Another teaser is in the relationship Anjali has with a boy from her school. The romance is very innocent and age appropriate for high-school readers, with a few questions left unanswered to lead into the second book. 

One of my favourite parts of this book is the relationships between Anjali and her family. Despite having a hinted at history of strife with her older sister Amara, the two quickly bond in the high school environment: Amara looking out for Anjali, and Anjali looking up to Amara. Their interactions are very sweet and give the book heart. The sisters have a very strict mother, trying to make up for a father who is rarely present. Despite the pressure to stick to "books over man", Amara is dating a fellow student from another culture- a double defiance. However, the way the author portrays this union, and the fallout from it in the family, helps to challenge what many would have seen as deeply ingrained. Books for young readers that make them question their norms are an important part of bringing positive change to our society.  

Teacher Note: The author comments in the foreword on how rare it is to read about Indo-Caribbean protagonists. She often struggled to connect to the stories she read as a student herself. She hopes her story will be used in classrooms so that this experience won't be repeated by young Caribbean girls and boys.  

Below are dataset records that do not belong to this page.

ML-r2SCAN+rVV10 gives C10H9BrO3 in P21 a hole effective mass m_h* of 7.8 m₀. ML-r2SCAN meta-GGA gives monoclinic strontium rhodium tantalum oxide Sr2RhTaO6 in P2_1/c, No. 14 a hole effective mass m_h* of 2.99 m₀. ML-r2SCAN+rVV10 gives Ra8Sb5H2 in P42/mbc a hole effective mass m_h* of 1.08 m₀. an ML model of a calculation of effective masses (r2SCAN on HSE06's structure, without spin-orbit coupling) predicts that tetragonal CuAu3Ga2Al2Te8 in P-4, No. 81 has a direction-averaged hole mass of 0.43 m₀. ML-r2SCAN meta-GGA gives rhombohedral Mg2GaAsO6 in R3, No. 146 a hole effective mass m_h* of 4.9 m₀. ML-r2SCAN+rVV10 predicts that monoclinic C13H21AgO4 in Cc, No. 9 has a hole effective mass m_h* of 10.3 m₀. ML-r2SCAN meta-GGA predicts that monoclinic C14H13N3O6 in P2_1, No. 4 has a hole effective mass m_h* of 11.1 m₀. ML-r2SCAN+U predicts that triclinic Ca2As8Cr5Ti5O30 in P-1, No. 2 has a hole effective mass m_h* of 17.4 m₀. ML-r2SCAN+rVV10 predicts that monoclinic C6H10Cl6N4Sn in P2_1/c, No. 14 has a hole effective mass m_h* of 6.3 m₀. ML-r2SCAN meta-GGA gives hexagonal SrGaPO in P6_3mc, No. 186 a hole effective mass m_h* of 0.65 m₀. ML-r2SCAN+U predicts that triclinic Mn3SF5 in P-1, No. 2 has a hole effective mass m_h* of 2.57 m₀. ML-r2SCAN+rVV10 predicts that Cs3Rb2FrAs2 in P3m1 has a hole effective mass m_h* of 2.22 m₀. ML-r2SCAN+rVV10 gives trigonal potassium strontium scandium chloride KSrScCl6 in P-31c, No. 163 a hole effective mass m_h* of 9.0 m₀. ML-r2SCAN+rVV10 gives NaHCl2 in R-3m a hole effective mass m_h* of 2.75 m₀. ML-r2SCAN+rVV10 predicts that tetragonal francium hafnium sulfide Fr4HfS4 in I-42m, No. 121 has a hole effective mass m_h* of 3.4 m₀. ML-r2SCAN+rVV10 predicts that tetragonal cesium sodium lithium selenide CsNaLi2Se2 in P4mm, No. 99 has a hole effective mass m_h* of 1.23 m₀. ML-HSE06 with spin-orbit coupling where it matters, averaged at 300 K, over all directions predicts that AgMg2InTe4 in Pmn21 (carriers: holes) has an avg. m_h* at the HSE06 level of 0.77 m₀. ML-r2SCAN meta-GGA gives cubic rubidium silver yttrium fluoride Rb2AgYF6 in Fm-3m, No. 225 a hole effective mass m_h* of 3.21 m₀. ML-r2SCAN meta-GGA predicts that cubic radium indium niobium oxide Ra2InNbO6 in Fm-3m, No. 225 has a hole effective mass m_h* of 2.32 m₀. ML-r2SCAN meta-GGA gives NdEr3In4O12 in P1 a hole effective mass m_h* of 2.83 m₀. ML-r2SCAN+rVV10 predicts that monoclinic C14H8N6O2 in P2_1/c, No. 14 has a hole effective mass m_h* of 5.4 m₀. ML-r2SCAN+rVV10 gives monoclinic SrIn2I4Cl4 in C2/m, No. 12 a hole effective mass m_h* of 2.85 m₀. ML-r2SCAN+rVV10 gives tetragonal radium titanium nitride RaTiN2 in I-42d, No. 122 a hole effective mass m_h* of 1.03 m₀. ML-r2SCAN meta-GGA predicts that hexagonal Ba2Cu2O(BO3)2 in P-6c2, No. 188 has a hole effective mass m_h* of 4.9 m₀.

formula, symmetry, system, functional, remark, result
orthorhombic NaGePaS₄, Imma, -, ML-r2SCAN+rVV10, -, hole mass 1.15 m_e
amorphous Hf51Sn44S5 oxide, -, -, ML-r2SCAN+rVV10, a learned potential made the glass, density 7.76 g/cm³
orthorhombic PtMnB(113) slab, Fmmm, -, an ML model of the study of adsorption in HSE06+D4 (starting from r2SCAN's structures), -, adsorption energy of H by HSE06+D4 -0.68 eV
tetragonal NiMn, P4/mmm, "neutral vacant manganese site, at the Mn-rich extreme", ML-DFT-r2SCAN, -, formation energy 2.20 eV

The length and writing style of this novel make it suitable for a grade 9 classroom, which aligns nicely as the students will be experiencing the same transition into high school as Anjali. It could be read as a class novel, with students taking turns or read by the teacher, or used in small groups/ literature circles.  

An easy way to engage students before reading is through an anticipation guide or discussion questions. Some examples could be: 
-Discuss a place where you feel the most comfortable being yourself.
-Have you ever felt like an outsider? Explain the situation and how you were able to persevere through it. 
-Have you ever had to choose between friends or take the side of one friend over another? What criteria did you use to make your decision?
-Have you ever felt betrayed by a friend?
-Have you ever disagreed with your parents on an important issue? 
-Have you ever kept an important secret from your family?
-Describe your first days of high school. What was unique about your experience? 
-What criteria do you use to choose your friends?
-Should you always do what your parents say?
-Should you always follow your family’s/culture’s traditions?

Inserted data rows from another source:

| Compound | Symmetry | System | Theory | Result |
|---|---|---|---|---|
| La2SrO4 | P4/ncc | La and Sr on each other's sites, charge: 0 | ML-r2SCAN | total energy change on exchanging the positions of two nearby atoms 0.15 eV |
| trigonal Cd3Zn7Lu3SiAs11 | P-3m1 | - | ML-r2SCAN | enthalpy of formation -0.52 eV per atom |
| triclinic Pd4NbMg13Hf | P1 | - | ML-r2SCAN, quasi-harmonic to first order | r²SCAN orientation-averaged coefficient of linear thermal expansion at 300 K 14.6 ×10⁻⁶ K⁻¹ |
| orthorhombic In4Ni | Pmna | (010)-oriented surface | ML-RPBE | RPBE adsorption energy of H 0.19 eV |
| monoclinic Al2Cd2SiSnAs6 | C2/m | - | ML-r2SCAN+rVV10 | isotropic average of the lattice thermal conductivity tensor at 300 K without isotopic disorder (phonon Boltzmann equation, r2SCAN meta-GGA) 7.0 W/mK |
| monoclinic CoSrSi2O6 | C2/c | neutral missing oxygen atom (VO), O-rich | ML-r2SCAN+U | formation enthalpy 5.96 eV |
| tetragonal FeCuScBaO5 | P4mm | - | ML-r2SCAN+U and HSE06 | high-frequency relative permittivity 4.72 |
| Y2AgPO2 | P63/mmc | - | ML-r2SCAN | estimated energy band gap 0.35 eV |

Estimates, from a fitted model

Each compound, then its ML-estimated modulus of compression [GPa]
Ta0.9Zr0.1C0.994: 332
SrAu2F8: 20.9
HoIn2B2: 101
Li3P3S7: 23.1
TiRu2: 247
FeS3Se: 31.1
Fe2O9S1.92Se0.08: 56
Bi2Te1.75Se1.14S0.05: 39.7
CNSn: 28.0
LiTa0.9Os0.1O3: 134
SbPbClO4: 43.9
scandium trihydride: 89
Ru2CuGe: 220
MnSn3O6: 99
YNbS4: 73
Rh5Nb2: 260
SrTlAs2PS9: 23.7
Sc3SnC: 109
tetragonal GdSi3Rh (I4mm): 122
BeH2SMn5: 107
tetragonal Mg1.92Sn0.08VIr5B2 (P4/mbm): 248
CaCeO3: 120
Ge7Ni3: 124
RbAl2BrCl6: 9.5
Sc2Zr2O7: 180
phosphenic fluoride: 15.2
Mo5B3: 305
CuClF: 28.4
Fe4Ge2O7(OH)2: 104
Ti0.05Hf0.95: 109
Ir0.68Rh0.32: 323
P63/mmc VZrInC: 150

Mo2Ca3O7 (Fmmm, No. 69) | ML-r2SCAN+U shifted to the HSE06 gap | onset of direct absorption at 1 per μm 1.86 eV
Pu7Pa3Mo3O24 (P-31c) | ML-r2SCAN+U+rVV10 shifted to the HSE06 gap | onset of direct absorption at 1 per μm 1.47 eV
CrTh6Si2Se14 (P1, No. 1) | ML-r2SCAN shifted to the HSE06 gap | onset of direct absorption at 1 per μm 1.72 eV
Li4Sc3Zn6W7O32 (P21/c) | ML-r2SCAN+U shifted to the HSE06 gap | onset of direct absorption at 1 per μm 1.45 eV
PaCoRuO5 (C2/c, No. 15) | ML-r2SCAN+U shifted to the HSE06 gap | onset of direct absorption at 1 per μm 1.86 eV
BaMnP2O8 (P-3, No. 147) | ML-r2SCAN+U shifted to the HSE06 gap | onset of direct absorption at 1 per μm 3.60 eV
SrMnP2O8 (P-3, No. 147) | ML-r2SCAN+U shifted to the HSE06 gap | onset of direct absorption at 1 per μm 3.55 eV
Cu2GdBaAtCl8 (P-1, No. 2) | ML-r2SCAN+rVV10 shifted to the HSE06 gap | onset of direct absorption at 1 per μm 1.98 eV
NpBiLi2O6 (R-3, No. 148) | ML-r2SCAN shifted to the HSE06 gap + spin-orbit coupling | onset of direct absorption at 1 per μm 1.95 eV
AuRb2F4 (P3112, No. 151) | ML-r2SCAN shifted to the HSE06 gap | onset of direct absorption at 1 per μm 3.03 eV
Sc12H31Pt4C20Se8N (P21/c, No. 14) | ML-r2SCAN+rVV10 shifted to the HSE06 gap | onset of direct absorption at 1 per μm 2.02 eV
AuCaF5 (P-1, No. 2) | ML-r2SCAN shifted to the HSE06 gap | onset of direct absorption at 1 per μm 4.95 eV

| compound | symmetry | method | ρ(300 K) [uOhm cm] |
|---|---|---|---|
| CeRh₂As | Pnma, no. 62 | ML-GGA-PBEsol | 131 |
Neural-network predictions.

Calculations on the In0.8125Al0.125Ga0.0625As/Cd0.75Mg0.25S0.5Se0.5 heterojunction, (001) orientation, at the in-plane lattice constant of GaSb with ML-HSE06 + SOC (remark: this method failed a lab check) yield a CBO (Cd0.75Mg0.25S0.5Se0.5 relative to In0.8125Al0.125Ga0.0625As) of 0.41 eV.
With ML-r2SCAN, we obtain for SrCaIr (P-1) a K_0 of 36.3 GPa.
With ML-RPBE, we obtain for a (111) slab of SGe2 (Cmmm) a RPBE adsorption energy of O of 0.35 eV.
With ML-r2SCAN+rVV10, we obtain for C15H10BrNO2 (Cc) a hole effective mass m_h* of 8.3 m_0.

In0.125Ga0.875As/In0.625Al0.3125Ga0.0625P on InP(001) / ML-HSE06+SOC (remark: this method failed a lab check) / conduction band discontinuity ΔEc (positive if higher in In₀.₆₂₅Al₀.₃₁₂₅Ga₀.₀₆₂₅P): 0.6 eV
interface of In₀.₃₇₅Ga₀.₆₂₅As₀.₈₇₅Sb₀.₁₂₅ with Cd₀.₃₁₂₅Mg₀.₆₈₇₅S₀.₄₃₇₅Se₀.₅₆₂₅ on a (110) In₀.₈₇₅Ga₀.₁₂₅As substrate / ML-HSE06+SOC (remark: this method failed a lab check) / conduction band discontinuity ΔEc (positive if higher in Cd₀.₃₁₂₅Mg₀.₆₈₇₅S₀.₄₃₇₅Se₀.₅₆₂₅): 0.8 eV
interface of In₀.₁₈₇₅Al₀.₁₂₅Ga₀.₆₈₇₅As with In₀.₈₇₅Al₀.₁₂₅As₀.₀₆₂₅P₀.₉₃₇₅ on a (001) Si₀.₅Ge₀.₅ substrate / ML-HSE06+SOC (remark: this method failed a lab check) / conduction band discontinuity ΔEc (positive if higher in In₀.₈₇₅Al₀.₁₂₅As₀.₀₆₂₅P₀.₉₃₇₅): 0.0 eV
interface of In₀.₄₃₇₅Al₀.₅₆₂₅As₀.₆₂₅Sb₀.₃₇₅ with Al₀.₅Ga₀.₅As₀.₅Sb₀.₅ on a (001) Al₀.₅Ga₀.₅Sb substrate / ML-HSE06+SOC (remark: this method failed a lab check) / conduction band discontinuity ΔEc (positive if higher in Al₀.₅Ga₀.₅As₀.₅Sb₀.₅): 0.1 eV
Si0.59375Ge0.375Sn0.03125/Ge on Si0.0625Ge0.9375(110) / ML-HSE06+SOC (remark: this method failed a lab check) / conduction band discontinuity ΔEc (positive if higher in Ge): 0.2 eV
AlAs0.375P0.625/In0.25Ga0.75As on GaAs(001) / ML-HSE06+SOC (remark: this method failed a lab check) / conduction band discontinuity ΔEc (positive if higher in In₀.₂₅Ga₀.₇₅As): -0.1 eV
interface of Al₀.₃₁₂₅Ga₀.₆₈₇₅As₀.₉₃₇₅Sb₀.₀₆₂₅ with Ge₀.₆₈₇₅Si₀.₃₁₂₅ on a (001) Ge₀.₈₇₅Sn₀.₁₂₅ substrate / ML-HSE06+SOC (remark: this method failed a lab check) / conduction band discontinuity ΔEc (positive if higher in Si₀.₃₁₂₅Ge₀.₆₈₇₅): -0.3 eV
interface of Ga₀.₅Al₀.₅Sb with Cd₀.₄₃₇₅Mg₀.₅₆₂₅S₀.₃₇₅Se₀.₆₂₅ on a (001) InP substrate / ML-HSE06+SOC (remark: this method failed a lab check) / conduction band discontinuity ΔEc (positive if higher in Cd₀.₄₃₇₅Mg₀.₅₆₂₅S₀.₃₇₅Se₀.₆₂₅): -0.5 eV
interface of Al₀.₆₈₇₅In₀.₃₁₂₅P with Ga₀.₀₆₂₅Al₀.₉₃₇₅P on a (001) AlAs₀.₈₁₂₅P₀.₁₈₇₅ substrate / ML-HSE06+SOC (remark: this method failed a lab check) / conduction band discontinuity ΔEc (positive if higher in Al₀.₉₃₇₅Ga₀.₀₆₂₅P): -0.3 eV
In0.5Ga0.5As0.9375P0.0625/GaSb on GaSb(001) / ML-HSE06+SOC (remark: this method failed a lab check) / conduction band discontinuity ΔEc (positive if higher in GaSb): 0.8 eV
interface of GaSb₀.₅₆₂₅As₀.₄₃₇₅ with AlSb₀.₈₇₅As₀.₁₂₅ on a (001) InP₀.₂₅Sb₀.₇₅ substrate / ML-HSE06+SOC (remark: this method failed a lab check) / conduction band discontinuity ΔEc (positive if higher in AlAs₀.₁₂₅Sb₀.₈₇₅): 1.0 eV
interface of Zn₀.₉₃₇₅Mg₀.₀₆₂₅S₀.₂₅Se₀.₆₂₅Te₀.₁₂₅ with Ga₀.₃₁₂₅In₀.₆₈₇₅P on a (110) GaAs₀.₆₂₅P₀.₃₇₅ substrate / ML-HSE06+SOC (remark: this method failed a lab check) / conduction band discontinuity ΔEc (positive if higher in In₀.₆₈₇₅Ga₀.₃₁₂₅P): -0.2 eV
interface of In₀.₃₇₅Ga₀.₆₂₅As₀.₇₅P₀.₂₅ with Al₀.₂₅In₀.₇₅P on a (001) GaAs₀.₈₁₂₅P₀.₁₈₇₅ substrate / ML-HSE06+SOC (remark: this method failed a lab check) / conduction band discontinuity ΔEc (positive if higher in In₀.₇₅Al₀.₂₅P): 0.4 eV
interface of ZnSe₀.₈₁₂₅S₀.₁₈₇₅ with ZnSe on a (110) ZnSe substrate / ML-HSE06+SOC (remark: this method failed a lab check) / conduction band discontinuity ΔEc (positive if higher in ZnSe): 0.0 eV
interface of Al₀.₅In₀.₅As with Al₀.₃₇₅In₀.₆₂₅As on a (001) GaAs substrate / ML-HSE06+SOC (remark: this method failed a lab check) / conduction band discontinuity ΔEc (positive if higher in In₀.₆₂₅Al₀.₃₇₅As): -0.2 eV
interface of In₀.₁₂₅Ga₀.₈₇₅As₀.₅P₀.₅ with AlP₀.₆₂₅As₀.₃₇₅ on a (001) GaAs substrate / ML-HSE06+SOC (remark: this method failed a lab check) / conduction band discontinuity ΔEc (positive if higher in AlAs₀.₃₇₅P₀.₆₂₅): -0.3 eV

During reading, students could be taught and practice different reading strategies:
-Making connections: text to self, text to text, text to world connections
-Summarizing: short summaries of each chapter
-Research: have students look up unfamiliar references to songs, items, or foods from the story
-Predictions: have students make predictions about what they think will happen next
-Questioning: have students ask questions about what they are reading in the text

For consolidation, students could answer overarching questions that examine the themes and style of the text, such as:
-Why does the author choose to switch from third person omniscient to first person limited narration after the first chapter? What impact does this have on the story?
-What actions does Anjali take in the story that you disagree with? 
-Is Anjali’s high school experience common or exceptional? Explain your answer.
-Why do you believe Anjali and Amara’s relationship in the novel is different from what Anjali expected? 

A possible assessment activity could be a letter to a loved one of their own, following letter writing conventions. Another option would be to have students debate some of Anjali's more questionable decisions, for example, her relationships with her friends Shantelle and Kristen. 

Finally, as the novel is written in simple, straight-forward prose, there is lots of room for students to explore their own narrative voice to fill in some of the gaps created by the first person point-of-view. They could write from the perspective of Anjali's friends Kristen or Shantelle, her sister Amara, or even her mother. They could also revisit moments in Anjali’s perspective. Instruct them to use rich, descriptive language to paint a picture with their writing.

Final Thought: Every reader deserves to see themselves represented on the page. That's why books like this one should be celebrated and elevated.